Description of the task
Go through the lines below, tally those that include the word "volume", and give only the tally.

Extracted records
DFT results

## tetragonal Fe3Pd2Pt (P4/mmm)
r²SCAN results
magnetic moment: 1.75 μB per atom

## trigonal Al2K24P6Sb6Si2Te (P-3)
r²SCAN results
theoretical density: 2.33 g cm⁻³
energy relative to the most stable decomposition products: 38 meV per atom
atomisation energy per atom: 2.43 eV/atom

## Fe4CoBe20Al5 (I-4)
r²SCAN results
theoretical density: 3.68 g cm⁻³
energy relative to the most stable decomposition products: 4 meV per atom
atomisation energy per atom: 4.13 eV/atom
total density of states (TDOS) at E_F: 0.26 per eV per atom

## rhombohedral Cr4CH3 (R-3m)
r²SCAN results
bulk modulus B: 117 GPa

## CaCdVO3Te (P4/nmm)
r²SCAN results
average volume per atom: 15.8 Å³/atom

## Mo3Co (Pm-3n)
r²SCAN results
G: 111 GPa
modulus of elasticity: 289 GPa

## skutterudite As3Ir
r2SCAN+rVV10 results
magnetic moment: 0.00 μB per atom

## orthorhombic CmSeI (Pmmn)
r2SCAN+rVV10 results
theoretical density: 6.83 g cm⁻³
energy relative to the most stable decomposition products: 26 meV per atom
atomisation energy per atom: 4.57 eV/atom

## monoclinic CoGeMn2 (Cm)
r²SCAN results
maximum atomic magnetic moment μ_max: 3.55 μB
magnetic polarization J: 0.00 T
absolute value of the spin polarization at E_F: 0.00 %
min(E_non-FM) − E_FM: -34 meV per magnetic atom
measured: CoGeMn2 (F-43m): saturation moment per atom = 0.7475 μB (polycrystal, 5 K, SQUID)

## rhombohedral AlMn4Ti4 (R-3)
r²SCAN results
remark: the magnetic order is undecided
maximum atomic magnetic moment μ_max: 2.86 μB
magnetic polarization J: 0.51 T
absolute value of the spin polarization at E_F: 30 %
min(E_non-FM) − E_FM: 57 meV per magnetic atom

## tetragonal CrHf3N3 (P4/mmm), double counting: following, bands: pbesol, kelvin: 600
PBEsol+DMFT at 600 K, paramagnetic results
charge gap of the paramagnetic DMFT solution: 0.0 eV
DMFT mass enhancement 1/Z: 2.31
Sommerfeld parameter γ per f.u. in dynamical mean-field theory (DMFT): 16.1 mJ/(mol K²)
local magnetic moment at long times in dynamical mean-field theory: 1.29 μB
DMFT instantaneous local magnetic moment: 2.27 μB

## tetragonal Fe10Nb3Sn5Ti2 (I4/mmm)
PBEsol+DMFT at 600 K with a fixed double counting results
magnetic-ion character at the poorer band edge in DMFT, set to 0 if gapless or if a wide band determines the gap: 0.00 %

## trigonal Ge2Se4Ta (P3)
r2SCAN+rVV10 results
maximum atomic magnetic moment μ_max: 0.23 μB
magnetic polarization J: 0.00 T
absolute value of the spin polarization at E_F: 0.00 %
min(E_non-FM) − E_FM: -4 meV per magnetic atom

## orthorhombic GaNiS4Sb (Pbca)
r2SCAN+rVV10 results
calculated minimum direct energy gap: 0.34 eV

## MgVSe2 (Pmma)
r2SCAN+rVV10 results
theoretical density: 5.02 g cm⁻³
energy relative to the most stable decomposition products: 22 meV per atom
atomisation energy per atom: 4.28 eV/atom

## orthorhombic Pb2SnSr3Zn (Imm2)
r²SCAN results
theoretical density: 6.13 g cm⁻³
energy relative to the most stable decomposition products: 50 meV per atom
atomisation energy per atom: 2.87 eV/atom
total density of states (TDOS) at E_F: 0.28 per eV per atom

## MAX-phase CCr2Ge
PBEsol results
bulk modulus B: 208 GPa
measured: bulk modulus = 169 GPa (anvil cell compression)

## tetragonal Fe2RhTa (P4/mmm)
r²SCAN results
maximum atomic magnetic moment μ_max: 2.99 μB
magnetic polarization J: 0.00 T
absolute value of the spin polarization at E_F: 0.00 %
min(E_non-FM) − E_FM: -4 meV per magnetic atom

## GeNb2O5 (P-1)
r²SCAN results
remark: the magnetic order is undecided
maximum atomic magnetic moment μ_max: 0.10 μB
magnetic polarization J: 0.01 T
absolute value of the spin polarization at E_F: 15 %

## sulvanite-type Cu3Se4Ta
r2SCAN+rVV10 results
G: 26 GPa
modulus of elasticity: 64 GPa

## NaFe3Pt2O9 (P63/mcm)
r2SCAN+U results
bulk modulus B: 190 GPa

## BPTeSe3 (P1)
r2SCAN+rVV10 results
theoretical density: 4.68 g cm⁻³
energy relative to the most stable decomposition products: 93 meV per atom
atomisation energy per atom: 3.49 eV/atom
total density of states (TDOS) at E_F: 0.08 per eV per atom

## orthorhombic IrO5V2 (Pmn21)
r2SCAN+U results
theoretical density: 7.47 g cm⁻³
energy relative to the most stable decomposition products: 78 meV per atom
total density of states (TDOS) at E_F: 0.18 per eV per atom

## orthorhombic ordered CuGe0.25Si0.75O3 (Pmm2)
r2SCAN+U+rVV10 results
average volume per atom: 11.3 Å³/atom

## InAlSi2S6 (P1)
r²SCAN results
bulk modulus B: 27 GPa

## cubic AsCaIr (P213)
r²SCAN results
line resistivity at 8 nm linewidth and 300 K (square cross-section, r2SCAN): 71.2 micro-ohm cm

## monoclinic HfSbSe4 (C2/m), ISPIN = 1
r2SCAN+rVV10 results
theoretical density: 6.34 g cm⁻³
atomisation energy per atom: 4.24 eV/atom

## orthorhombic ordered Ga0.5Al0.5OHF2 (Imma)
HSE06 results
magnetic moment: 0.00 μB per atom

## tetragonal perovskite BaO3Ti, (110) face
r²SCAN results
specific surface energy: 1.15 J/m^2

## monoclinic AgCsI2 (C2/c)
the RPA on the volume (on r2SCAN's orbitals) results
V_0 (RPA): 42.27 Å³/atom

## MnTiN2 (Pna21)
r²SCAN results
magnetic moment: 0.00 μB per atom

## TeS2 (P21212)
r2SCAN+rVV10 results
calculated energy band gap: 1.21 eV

Expected answer
3